Page excerpt |
╭──
Skip to yearly menu bar Skip to main content


Poster

ContextFace: Generating Facial Expressions from Emotional Contexts

minjung kim · Minsang Kim · Seung Baek


Abstract:

The task of generating 3D facial expressions given various situational contexts is important for applications such as virtual avatars or human-robot interactions. The task is, however, challenging not only because it requires a comprehensive understanding of emotion, expression and contexts, but also there rarely are datasets to support the task. We propose ContextFace, a Multi-modal Large Language Model (MLLM) fine-tuned to generate 3D facial expressions depending on complex situational contexts. To overcome the lack of datasets, we perform a context augmentation to existing emotion recognition datasets; we generate plausible situations and quotes from images and emotions to annotate the dataset. Next, we perform visual instruction tuning of MLLMs on context-augmented datasets to boost its capability of visual synthesis from emotions. Experiments show a superior performance of ContextFace in the zero-shot evaluation of contextual emotion recognition. A qualitative evaluation shows that our method generates expressions consistent with diverse contexts and performs complex emotion reasoning, e.g., speculative generation of expressions of occluded faces through interactive prompting.
╰──
Exercise objective | According to the abstract on ContextFace, from what are plausible situations and quotes generated in order to annotate the dataset?

Information provided |
╭──
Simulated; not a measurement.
{"formula": "Zn3P2", "space_group": "P4_2/nmc", "property": "relaxed structure and ground state", "method": {"name": "MS2", "program": "VASP 6.6.1", "in_general": "The crystal is relaxed with density functional theory in VASP, a plane-wave PAW code, using MS2, a meta-GGA functional, with spin. DFT starts from a learned potential's guess (PET-MAD or PET-OMat) where that lies near the starting structure, and from the starting structure too where the guess goes far. A few collinear magnetic orders are tried wherever a moment survives, and the relaxation keeps the starting symmetry unless such an order lowers it. All this is at 0 K, for perfectly ordered crystals, without zero-point energy, spin–orbit coupling, a Hubbard U or long-range dispersion forces. VASP gives the energies, forces and stresses, and our own optimiser moves the atoms and the cell, with the stress corrected for the finite cutoff. In our tests, runs on one structure settled in states up to 0.17 eV per atom apart, and volumes were up to 8% too small."}, "values": {"volume_Å3_per_atom": 18.05, "density_g_per_cm3": 4.75, "formation_energy_eV_per_atom": -0.11, "band_gap_eV": 0.53, "least_direct_gap_eV": 0.53, "magnetic_order": "none"}, "structure": {"origin_choice": 2, "cell": {"a": 8.009, "c": 11.255}, "sites": [["Zn", "8g", 0.25, 0.0301, 0.1361], ["Zn", "8g", 0.25, 0.5021, 0.3954], ["Zn", "8g", 0.25, 0.53, 0.8598], ["P", "4c", 0.75, 0.25, 0.0016], ["P", "4d", 0.25, 0.25, 0.4966], ["P", "8f", 0.0022, 0.9978, 0.25]], "relaxed_in": "MS2", "starting_structure": "a measured one from the Crystallography Open Database", "before_relaxation": {"space_group": "P4_2/nmc", "origin_choice": 2, "cell": {"a": 8.078, "c": 11.397}, "sites": [["Zn", "8g", 0.25, 0.0325, 0.1334], ["Zn", "8g", 0.25, 0.5033, 0.3962], ["Zn", "8g", 0.25, 0.5324, 0.8568], ["P", "4c", 0.75, 0.25, 0.0029], ["P", "4d", 0.25, 0.25, 0.4943], ["P", "8f", 0.0043, 0.9957, 0.25]]}}, "measured": ["Measured at an unlisted temperature: a = 8.078 Å and c = 11.397 Å (Zhurnal Strukturnoi Khimii 45, 889, 2004; COD 1539991). The relaxed volume is 2.9% smaller. In the measured cell, the relaxed fractional coordinates put every atom within 0.04 Å of its measured place."], "notes_on_the_results": {"notes": ["Relaxed Zn₃P₂: space group P4_2/nmc, 40 atoms in the primitive cell, 18.05 Å³ per atom, 4.75 g/cm³", "Neighbours: Zn1 has 4 P (1 at 2.36, 2 at 2.38 and 1 at 2.73 Å) and 3 Zn (1 at 2.93 and 2 at 3.02 Å) [ZnP₄ tetrahedron, uneven bonds, angles 103 to 116°]. Zn2 has 4 P (2 at 2.32 and 2 at 2.57 Å) and 5 Zn (1 at 2.93, 2 at 3.02 and 2 at 3.04 Å) [ZnP₄ tetrahedron, uneven bonds, angles 101 to 120°]. Zn3 has 4 P (1 at 2.35, 2 at 2.38 and 1 at 2.72 Å) and 2 Zn at 3.04 Å [ZnP₄ tetrahedron, uneven bonds, angles 102 to 116°]. P1 has 6 Zn (2 at 2.32, 2 at 2.35 and 2 at 2.73 Å). P2 has 6 Zn (2 at 2.32, 2 at 2.36 and 2 at 2.72 Å). P3 has 6 Zn (4 at 2.38 and 2 at 2.57 Å).", "Formation energy: −0.110 eV per atom, from hcp Zn (space group P6_3/mmc) and black P (space group Cmce; measured enthalpies start from red P or else from white P, which lies higher).", "Magnetism: no moments survive from a start with parallel spins.", "Band gap (MS2): 0.53 eV, direct, at Γ."]}, "run_times": {"this_calculation": ["The learned potential PET-MAD, first guess at the structure, which DFT may not use (40 atoms): 10 s on 4 vCPUs (AMD EPYC).", "VASP, MS2 single point, 3 runs (40 atoms): from 10 min (32 k-points) to 19 min (36 k-points) on 16 vCPUs, summing to 42 min.", "The learned potential PET-OMat, finite-difference Hessian to precondition DFT's relaxation (40 atoms): 13 s on 4 vCPUs (Intel Xeon).", "VASP, MS2 relaxation (40 atoms, 18 k-points, 5 steps): 40 min on 16 vCPUs (Intel Xeon).", "VASP, MS2 single point with band energies (40 atoms, 36 k-points, bands at 60 k-points): 79 min on 16 vCPUs (Intel Xeon).", "Together these used 43 vCPU-hours."]}}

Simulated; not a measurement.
{"formula": "Rb2O", "space_group": "Fm-3m", "property": "relaxed structure and ground state", "method": {"name": "optB88-vdW", "program": "VASP 6.6.1", "in_general": "The crystal is relaxed with density functional theory in VASP, a plane-wave PAW code, using optB88-vdW, a nonlocal van der Waals functional, with spin. DFT starts from a learned potential's guess (PET-MAD or PET-OMat) where that lies near the starting structure, and from the starting structure too where the guess goes far. A few collinear magnetic orders are tried wherever a moment survives, and the relaxation keeps the starting symmetry unless such an order lowers it. All this is at 0 K, for perfectly ordered crystals, without zero-point energy, spin–orbit coupling or a Hubbard U. VASP gives the energies, forces and stresses, and our own optimiser moves the atoms and the cell, with the stress corrected for the finite cutoff."}, "values": {"volume_Å3_per_atom": 25.66, "density_g_per_cm3": 4.03, "formation_energy_eV_per_atom": -1.169, "band_gap_eV": 1.36, "least_direct_gap_eV": 2.01, "magnetic_order": "none"}, "structure": {"cell": {"a": 6.753}, "sites": [["Rb", "8c", 0.25, 0.25, 0.25], ["O", "4a", 0, 0, 0]], "relaxed_in": "optB88-vdW", "starting_structure": "a measured one from the Crystallography Open Database", "before_relaxation": {"space_group": "Fm-3m", "cell": {"a": 6.74}, "sites": [["Rb", "8c", 0.25, 0.25, 0.25], ["O", "4a", 0, 0, 0]]}}, "measured": ["Measured at an unlisted temperature: a = 6.740 Å (Wyckoff, Crystal Structures, volume 1, 1963; COD 9009067). The relaxed volume is 0.6% larger."], "notes_on_the_results": {"notes": ["Relaxed Rb₂O: space group Fm-3m, 3 atoms in the primitive cell, 25.66 Å³ per atom, 4.03 g/cm³", "Neighbours: Rb has 4 O at 2.92 Å [RbO₄ tetrahedron]. O has 8 Rb at 2.92 Å [ORb₈ cube]. The shortest Rb–Rb distance is 3.38 Å.", "Formation energy: −1.169 eV per atom, from bcc Rb (space group Im-3m) and O₂ molecules.", "Magnetism: no moments survive from a start with parallel spins.", "Band gap (optB88-vdW): 1.36 eV, indirect, from X to Γ. The least direct gap is 2.01 eV, at Γ."]}, "run_times": {"this_calculation": ["VASP, optB88-vdW single point, 2 runs (3 atoms): 14 s (7×7×7 k-mesh) and 15 s (4×4×4 k-mesh, spin-polarised, light settings) on 16 vCPUs (AMD EPYC).", "The learned potential PET-OMat, finite-difference Hessian to precondition DFT's relaxation (3 atoms): 8 s on 4 vCPUs (Intel Xeon).", "VASP, optB88-vdW relaxation (3 atoms, 4×4×4 k-mesh, 3 steps): 36 s on 16 vCPUs (AMD EPYC).", "VASP, optB88-vdW single point with band energies (3 atoms, 5×5×5 k-mesh, bands at 59 k-points): 25 s on 16 vCPUs (AMD EPYC).", "Together these used 25 vCPU-minutes."]}}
╰──
Response | From images and emotions.